Replicating a ZFS dataset to another host.

#Backups #FreeBSD #ZFS

I recently wrote a post called High Availability, RAID10, and 3-2-1 Backups with FreeBSD. There’s benefits to running the setup described within but it could be overkill for some uses. I don’t use it for everything. Sometimes all that’s needed is an incremental ZFS send/recv in a crontab. Admittedly, the previous post violates KISS (although, we didn’t invoke a package manager in the previous post — and we won’t do so here, either).

You

Have two FreeBSD installations with ZFS enabled. You wish to replicate a ZFS dataset on an origin host to a target host, hourly. You have a non-root user on each server. You use this user to SSH into the given host.

How

First we’ll give our non-root users permissions for the specific ZFS actions we’ll take. On each host…

zfs allow -u $YOURUSER send,snapshot,hold,compression,mountpoint,create,mount,receive $YOURDATASET

Next, we’ll fire off the “seed” dataset snapshot. This could be very large if you’re starting from an existing dataset. You might not want to move the initial snapshot to the target host on the Internet. I used an external drive. Either way, take the snapshot, send the snapshot, receive the snapshot. This is an example of using SSH.

zfs snap -r $YOURDATASET@seed
zfs send -Rcwv $YOURDATASET@seed | ssh $YOURUSER@$YOURHOST zfs recv -vdFu $YOURDATASET

Make sure the dataset exists on the target host, though… Prior to the above:

ssh $YOURUSER@$YOURHOST zfs create $YOURDATASET

We’ll now create the script a cron we’ll create later will use.
* * * * *
> [Activity 1]:
Using the post on replicating a ZFS dataset, answer these short questions.
(a) How often is the dataset to be replicated to the target host?
(b) What did the writer use for the initial snapshot in place of sending it over the Internet?
(c) Which command is given for making sure the dataset exists on the target host?
> [Activity 2]:
Decide whether each statement below agrees with the post on replicating a ZFS dataset. Reply yes or no for each, and quote the exact words that settle it.
(a) The writer uses the setup from the earlier post for everything.
(b) The user on each server is a non-root user.
(c) The seed snapshot could be very large if an existing dataset is the starting point.

> [Stored data]:
* * * * *
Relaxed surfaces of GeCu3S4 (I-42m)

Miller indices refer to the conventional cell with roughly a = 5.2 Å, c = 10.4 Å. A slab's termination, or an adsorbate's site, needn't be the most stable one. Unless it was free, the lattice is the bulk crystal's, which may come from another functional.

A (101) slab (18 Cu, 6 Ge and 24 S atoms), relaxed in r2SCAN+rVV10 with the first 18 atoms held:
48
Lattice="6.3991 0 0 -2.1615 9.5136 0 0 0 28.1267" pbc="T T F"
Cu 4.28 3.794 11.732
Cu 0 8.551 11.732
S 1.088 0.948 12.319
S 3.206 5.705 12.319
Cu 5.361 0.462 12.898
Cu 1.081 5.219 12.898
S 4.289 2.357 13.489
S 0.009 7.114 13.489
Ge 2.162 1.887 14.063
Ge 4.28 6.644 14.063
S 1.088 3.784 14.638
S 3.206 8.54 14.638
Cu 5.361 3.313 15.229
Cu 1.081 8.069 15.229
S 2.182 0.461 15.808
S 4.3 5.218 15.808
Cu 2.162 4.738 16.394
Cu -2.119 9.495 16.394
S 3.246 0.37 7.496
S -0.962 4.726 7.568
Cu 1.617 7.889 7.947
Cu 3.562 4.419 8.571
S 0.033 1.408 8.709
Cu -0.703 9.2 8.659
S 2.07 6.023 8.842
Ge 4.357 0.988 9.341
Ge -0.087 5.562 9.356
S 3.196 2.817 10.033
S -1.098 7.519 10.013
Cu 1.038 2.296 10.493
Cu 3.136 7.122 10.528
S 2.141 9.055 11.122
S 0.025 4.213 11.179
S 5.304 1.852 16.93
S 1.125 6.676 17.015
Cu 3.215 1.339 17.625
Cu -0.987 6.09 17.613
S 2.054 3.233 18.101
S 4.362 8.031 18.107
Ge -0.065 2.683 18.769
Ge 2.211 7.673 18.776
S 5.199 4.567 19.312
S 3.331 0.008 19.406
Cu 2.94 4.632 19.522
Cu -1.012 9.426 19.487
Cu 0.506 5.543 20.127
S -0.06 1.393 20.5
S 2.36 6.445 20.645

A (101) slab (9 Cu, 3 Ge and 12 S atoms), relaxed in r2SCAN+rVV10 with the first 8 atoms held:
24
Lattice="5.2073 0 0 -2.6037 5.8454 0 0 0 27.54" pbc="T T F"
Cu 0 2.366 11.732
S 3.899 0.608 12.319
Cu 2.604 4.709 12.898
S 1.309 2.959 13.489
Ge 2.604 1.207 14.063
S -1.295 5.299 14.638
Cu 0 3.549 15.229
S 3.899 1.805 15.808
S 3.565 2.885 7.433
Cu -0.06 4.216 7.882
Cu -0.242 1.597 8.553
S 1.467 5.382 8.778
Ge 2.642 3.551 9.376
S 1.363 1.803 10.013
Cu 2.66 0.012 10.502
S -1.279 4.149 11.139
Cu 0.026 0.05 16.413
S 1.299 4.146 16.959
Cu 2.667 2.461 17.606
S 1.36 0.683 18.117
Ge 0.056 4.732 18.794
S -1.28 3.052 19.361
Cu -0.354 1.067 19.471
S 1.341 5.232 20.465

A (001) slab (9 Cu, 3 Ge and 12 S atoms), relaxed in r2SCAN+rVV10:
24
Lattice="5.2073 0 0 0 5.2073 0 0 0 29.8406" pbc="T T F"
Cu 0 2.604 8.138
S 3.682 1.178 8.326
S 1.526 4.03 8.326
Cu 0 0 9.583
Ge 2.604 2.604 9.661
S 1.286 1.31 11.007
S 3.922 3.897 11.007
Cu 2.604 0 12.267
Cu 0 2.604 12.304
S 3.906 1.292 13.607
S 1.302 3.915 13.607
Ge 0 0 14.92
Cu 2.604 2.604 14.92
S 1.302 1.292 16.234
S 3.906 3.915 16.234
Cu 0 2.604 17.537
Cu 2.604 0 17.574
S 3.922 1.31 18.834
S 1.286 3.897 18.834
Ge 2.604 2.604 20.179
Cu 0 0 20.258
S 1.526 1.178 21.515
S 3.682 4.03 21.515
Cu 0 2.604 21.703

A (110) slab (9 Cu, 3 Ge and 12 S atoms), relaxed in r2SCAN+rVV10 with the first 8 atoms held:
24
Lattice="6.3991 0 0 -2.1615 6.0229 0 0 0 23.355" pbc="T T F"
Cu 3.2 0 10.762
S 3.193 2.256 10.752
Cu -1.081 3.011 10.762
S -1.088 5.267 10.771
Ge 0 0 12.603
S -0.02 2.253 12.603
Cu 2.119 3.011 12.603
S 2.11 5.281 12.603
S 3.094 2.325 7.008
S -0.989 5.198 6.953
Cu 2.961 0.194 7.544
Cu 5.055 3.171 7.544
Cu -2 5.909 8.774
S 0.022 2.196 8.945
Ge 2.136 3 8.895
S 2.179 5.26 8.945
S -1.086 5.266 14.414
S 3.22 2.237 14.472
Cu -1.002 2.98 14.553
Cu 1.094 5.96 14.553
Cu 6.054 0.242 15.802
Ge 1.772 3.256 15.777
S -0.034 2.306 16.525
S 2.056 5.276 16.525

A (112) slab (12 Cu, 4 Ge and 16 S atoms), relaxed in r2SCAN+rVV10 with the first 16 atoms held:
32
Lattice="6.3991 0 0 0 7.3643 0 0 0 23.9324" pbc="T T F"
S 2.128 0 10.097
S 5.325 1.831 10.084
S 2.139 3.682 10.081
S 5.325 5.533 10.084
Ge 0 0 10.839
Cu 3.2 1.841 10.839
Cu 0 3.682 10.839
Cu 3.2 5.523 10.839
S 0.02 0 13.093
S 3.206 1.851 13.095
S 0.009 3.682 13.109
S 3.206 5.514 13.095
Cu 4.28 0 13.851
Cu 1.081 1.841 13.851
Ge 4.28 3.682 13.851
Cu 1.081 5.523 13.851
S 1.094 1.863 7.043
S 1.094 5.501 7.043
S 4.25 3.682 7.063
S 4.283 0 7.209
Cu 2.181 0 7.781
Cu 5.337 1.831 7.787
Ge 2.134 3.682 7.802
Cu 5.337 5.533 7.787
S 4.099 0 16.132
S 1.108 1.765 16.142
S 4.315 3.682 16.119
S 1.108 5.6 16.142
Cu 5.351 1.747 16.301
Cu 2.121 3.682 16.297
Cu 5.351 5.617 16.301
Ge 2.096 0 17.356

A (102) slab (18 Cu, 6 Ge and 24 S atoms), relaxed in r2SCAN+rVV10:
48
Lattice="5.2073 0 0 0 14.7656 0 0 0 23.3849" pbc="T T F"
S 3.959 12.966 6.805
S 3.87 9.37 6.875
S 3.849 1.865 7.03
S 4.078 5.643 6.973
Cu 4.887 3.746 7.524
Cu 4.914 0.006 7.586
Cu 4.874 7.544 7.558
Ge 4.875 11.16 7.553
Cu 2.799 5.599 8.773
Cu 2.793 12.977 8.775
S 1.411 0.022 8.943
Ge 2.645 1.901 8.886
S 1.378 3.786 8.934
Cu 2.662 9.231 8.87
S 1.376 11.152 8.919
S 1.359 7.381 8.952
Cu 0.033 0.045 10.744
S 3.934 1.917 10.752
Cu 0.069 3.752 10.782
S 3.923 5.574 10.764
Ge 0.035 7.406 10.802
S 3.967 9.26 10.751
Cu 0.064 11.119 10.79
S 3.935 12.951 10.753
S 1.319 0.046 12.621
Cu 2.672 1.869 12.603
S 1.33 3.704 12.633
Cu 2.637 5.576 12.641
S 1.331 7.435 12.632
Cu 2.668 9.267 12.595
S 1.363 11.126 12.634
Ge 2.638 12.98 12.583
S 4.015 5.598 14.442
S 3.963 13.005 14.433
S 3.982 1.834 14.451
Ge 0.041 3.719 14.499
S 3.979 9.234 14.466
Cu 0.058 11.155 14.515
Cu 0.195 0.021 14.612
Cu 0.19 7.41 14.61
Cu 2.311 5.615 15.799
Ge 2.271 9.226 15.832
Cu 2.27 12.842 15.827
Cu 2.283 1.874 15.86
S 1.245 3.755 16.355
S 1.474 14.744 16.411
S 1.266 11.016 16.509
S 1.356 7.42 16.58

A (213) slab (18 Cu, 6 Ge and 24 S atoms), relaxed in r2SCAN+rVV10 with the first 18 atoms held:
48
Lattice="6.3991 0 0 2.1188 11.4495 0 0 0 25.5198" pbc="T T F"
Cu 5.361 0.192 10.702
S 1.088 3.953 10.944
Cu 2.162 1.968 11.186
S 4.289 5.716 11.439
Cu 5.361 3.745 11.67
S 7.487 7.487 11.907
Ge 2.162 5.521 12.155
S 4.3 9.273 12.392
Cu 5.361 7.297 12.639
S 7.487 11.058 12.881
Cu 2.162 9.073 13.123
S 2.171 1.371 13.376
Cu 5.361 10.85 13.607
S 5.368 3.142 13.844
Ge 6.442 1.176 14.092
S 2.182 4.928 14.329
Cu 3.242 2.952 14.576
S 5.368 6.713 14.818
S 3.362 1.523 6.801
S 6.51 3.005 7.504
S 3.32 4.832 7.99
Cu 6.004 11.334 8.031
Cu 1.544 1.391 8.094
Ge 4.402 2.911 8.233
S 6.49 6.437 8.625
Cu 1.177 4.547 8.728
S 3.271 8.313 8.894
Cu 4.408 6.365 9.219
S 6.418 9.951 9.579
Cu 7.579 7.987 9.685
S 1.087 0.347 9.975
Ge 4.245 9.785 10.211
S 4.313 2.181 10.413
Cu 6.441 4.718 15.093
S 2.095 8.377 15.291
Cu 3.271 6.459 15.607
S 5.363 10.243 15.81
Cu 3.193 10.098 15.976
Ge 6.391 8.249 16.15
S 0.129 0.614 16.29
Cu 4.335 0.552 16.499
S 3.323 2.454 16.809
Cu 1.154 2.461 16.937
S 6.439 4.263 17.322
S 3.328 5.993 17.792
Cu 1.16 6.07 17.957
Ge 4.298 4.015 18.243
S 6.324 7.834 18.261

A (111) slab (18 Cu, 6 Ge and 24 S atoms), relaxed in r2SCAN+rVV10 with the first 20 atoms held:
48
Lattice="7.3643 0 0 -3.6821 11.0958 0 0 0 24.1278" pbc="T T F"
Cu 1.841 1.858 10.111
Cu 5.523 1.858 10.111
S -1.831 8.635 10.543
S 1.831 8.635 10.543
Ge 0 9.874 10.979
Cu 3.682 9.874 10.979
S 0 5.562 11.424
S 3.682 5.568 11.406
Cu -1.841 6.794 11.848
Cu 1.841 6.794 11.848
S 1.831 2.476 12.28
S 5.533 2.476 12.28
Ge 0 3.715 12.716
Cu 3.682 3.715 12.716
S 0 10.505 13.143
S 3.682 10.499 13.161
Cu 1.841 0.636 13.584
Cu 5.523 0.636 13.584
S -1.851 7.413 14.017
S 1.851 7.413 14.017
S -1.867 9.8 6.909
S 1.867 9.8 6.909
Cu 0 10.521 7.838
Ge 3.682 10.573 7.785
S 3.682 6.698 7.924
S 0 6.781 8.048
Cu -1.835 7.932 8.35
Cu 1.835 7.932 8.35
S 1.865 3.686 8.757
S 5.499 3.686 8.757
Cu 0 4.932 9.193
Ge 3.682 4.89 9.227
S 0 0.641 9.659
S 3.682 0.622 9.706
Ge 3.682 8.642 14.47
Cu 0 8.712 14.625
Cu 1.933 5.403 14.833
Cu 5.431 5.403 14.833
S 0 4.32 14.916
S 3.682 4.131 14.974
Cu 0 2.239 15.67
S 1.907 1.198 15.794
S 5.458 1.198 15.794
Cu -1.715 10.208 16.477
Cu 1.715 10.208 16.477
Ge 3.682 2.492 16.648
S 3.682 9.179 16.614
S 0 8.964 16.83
* * * * *
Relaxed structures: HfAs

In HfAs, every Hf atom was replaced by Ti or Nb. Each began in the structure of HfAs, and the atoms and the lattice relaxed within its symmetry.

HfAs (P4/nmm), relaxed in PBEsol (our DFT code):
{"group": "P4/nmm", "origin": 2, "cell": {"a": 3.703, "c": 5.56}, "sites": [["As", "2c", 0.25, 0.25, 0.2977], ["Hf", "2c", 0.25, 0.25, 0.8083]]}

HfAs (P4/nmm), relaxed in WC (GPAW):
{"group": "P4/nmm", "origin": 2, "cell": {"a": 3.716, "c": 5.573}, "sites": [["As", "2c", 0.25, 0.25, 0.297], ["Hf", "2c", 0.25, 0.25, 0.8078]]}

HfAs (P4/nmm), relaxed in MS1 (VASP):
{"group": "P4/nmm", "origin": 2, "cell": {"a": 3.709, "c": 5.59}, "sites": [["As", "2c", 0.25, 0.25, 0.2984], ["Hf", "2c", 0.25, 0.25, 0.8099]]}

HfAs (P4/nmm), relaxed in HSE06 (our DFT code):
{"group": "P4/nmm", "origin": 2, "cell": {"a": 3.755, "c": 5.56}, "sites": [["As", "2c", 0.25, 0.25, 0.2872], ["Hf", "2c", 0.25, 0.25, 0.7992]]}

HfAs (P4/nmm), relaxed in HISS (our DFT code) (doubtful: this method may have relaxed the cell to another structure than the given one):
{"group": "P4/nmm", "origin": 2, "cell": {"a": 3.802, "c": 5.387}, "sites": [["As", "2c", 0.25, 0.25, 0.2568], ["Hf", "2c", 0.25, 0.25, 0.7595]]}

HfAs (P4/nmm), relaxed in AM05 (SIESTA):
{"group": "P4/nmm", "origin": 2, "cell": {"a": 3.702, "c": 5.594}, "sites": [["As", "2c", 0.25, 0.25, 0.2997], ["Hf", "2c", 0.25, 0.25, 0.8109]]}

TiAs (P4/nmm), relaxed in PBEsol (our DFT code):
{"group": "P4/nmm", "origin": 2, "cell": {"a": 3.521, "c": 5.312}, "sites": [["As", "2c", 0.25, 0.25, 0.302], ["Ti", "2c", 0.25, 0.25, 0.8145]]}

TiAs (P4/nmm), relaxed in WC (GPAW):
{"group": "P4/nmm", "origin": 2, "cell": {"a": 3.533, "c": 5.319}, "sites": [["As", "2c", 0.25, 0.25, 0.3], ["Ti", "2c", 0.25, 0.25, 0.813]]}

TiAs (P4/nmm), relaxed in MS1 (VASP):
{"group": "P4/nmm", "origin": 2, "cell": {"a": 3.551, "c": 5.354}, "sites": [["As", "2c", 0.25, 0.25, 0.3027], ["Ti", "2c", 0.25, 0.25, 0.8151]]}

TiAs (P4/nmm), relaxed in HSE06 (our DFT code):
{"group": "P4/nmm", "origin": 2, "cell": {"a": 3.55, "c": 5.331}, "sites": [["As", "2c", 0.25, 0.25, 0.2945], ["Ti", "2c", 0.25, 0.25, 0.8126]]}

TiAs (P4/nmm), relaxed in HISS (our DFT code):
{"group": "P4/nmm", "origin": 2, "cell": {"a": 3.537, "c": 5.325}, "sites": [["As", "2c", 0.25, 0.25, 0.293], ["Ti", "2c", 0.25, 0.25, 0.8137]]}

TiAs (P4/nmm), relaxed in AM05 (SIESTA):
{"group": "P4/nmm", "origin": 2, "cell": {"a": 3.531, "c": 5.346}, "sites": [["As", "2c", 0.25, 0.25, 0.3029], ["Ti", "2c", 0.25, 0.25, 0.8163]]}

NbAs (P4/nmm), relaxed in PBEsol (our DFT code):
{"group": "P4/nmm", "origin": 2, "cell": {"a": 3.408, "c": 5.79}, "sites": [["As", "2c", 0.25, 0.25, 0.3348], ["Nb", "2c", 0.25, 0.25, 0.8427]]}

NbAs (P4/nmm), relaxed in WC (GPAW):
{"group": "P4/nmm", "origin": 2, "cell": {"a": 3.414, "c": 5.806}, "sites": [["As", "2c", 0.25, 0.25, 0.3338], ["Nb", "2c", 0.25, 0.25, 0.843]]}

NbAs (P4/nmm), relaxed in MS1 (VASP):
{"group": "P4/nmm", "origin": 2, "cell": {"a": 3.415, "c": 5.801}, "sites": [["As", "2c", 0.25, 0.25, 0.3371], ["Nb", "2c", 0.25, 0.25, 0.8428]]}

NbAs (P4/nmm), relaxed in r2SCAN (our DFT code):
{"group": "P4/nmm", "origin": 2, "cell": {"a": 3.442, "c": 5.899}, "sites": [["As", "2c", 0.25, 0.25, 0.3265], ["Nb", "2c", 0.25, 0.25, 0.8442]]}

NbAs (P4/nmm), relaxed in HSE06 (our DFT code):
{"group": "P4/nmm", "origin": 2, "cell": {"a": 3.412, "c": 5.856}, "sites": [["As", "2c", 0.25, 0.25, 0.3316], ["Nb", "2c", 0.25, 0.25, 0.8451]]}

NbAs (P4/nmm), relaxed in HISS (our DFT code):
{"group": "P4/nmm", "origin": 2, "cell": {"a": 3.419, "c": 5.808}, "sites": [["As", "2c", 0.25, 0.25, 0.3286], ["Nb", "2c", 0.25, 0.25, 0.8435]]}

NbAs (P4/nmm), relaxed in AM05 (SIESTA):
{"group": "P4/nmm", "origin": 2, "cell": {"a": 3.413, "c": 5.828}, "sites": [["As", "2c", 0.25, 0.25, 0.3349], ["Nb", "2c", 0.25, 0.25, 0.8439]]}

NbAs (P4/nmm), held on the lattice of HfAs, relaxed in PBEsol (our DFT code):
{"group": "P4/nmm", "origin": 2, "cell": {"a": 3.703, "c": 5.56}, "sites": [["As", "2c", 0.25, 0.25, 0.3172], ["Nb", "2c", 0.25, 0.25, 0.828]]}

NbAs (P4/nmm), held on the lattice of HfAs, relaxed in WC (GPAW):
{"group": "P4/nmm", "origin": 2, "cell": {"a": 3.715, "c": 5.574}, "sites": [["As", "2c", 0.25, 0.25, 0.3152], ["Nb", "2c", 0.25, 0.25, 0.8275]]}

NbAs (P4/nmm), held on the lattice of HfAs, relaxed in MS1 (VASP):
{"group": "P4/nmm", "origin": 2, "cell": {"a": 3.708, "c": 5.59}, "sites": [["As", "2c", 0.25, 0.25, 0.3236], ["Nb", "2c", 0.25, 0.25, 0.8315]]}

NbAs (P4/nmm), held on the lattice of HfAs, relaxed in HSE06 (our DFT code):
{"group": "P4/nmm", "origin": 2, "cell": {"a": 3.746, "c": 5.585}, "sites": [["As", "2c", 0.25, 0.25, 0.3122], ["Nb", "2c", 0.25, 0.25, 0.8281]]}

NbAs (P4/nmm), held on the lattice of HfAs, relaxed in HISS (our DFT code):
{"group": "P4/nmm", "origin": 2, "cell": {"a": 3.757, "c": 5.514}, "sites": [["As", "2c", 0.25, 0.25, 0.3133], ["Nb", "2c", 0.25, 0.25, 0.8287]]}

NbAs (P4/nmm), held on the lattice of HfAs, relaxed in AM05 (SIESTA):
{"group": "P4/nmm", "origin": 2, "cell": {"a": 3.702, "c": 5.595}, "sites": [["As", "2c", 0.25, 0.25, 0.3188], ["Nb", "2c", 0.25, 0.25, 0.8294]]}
* * * * *
> [Response 1]:
(a) Hourly.
(b) An external drive.
(c) ssh $YOURUSER@$YOURHOST zfs create $YOURDATASET

> [Response 2]:
(a) No: "I don’t use it for everything."
(b) Yes: "You have a non-root user on each server."
(c) Yes: "This could be very large if you’re starting from an existing dataset."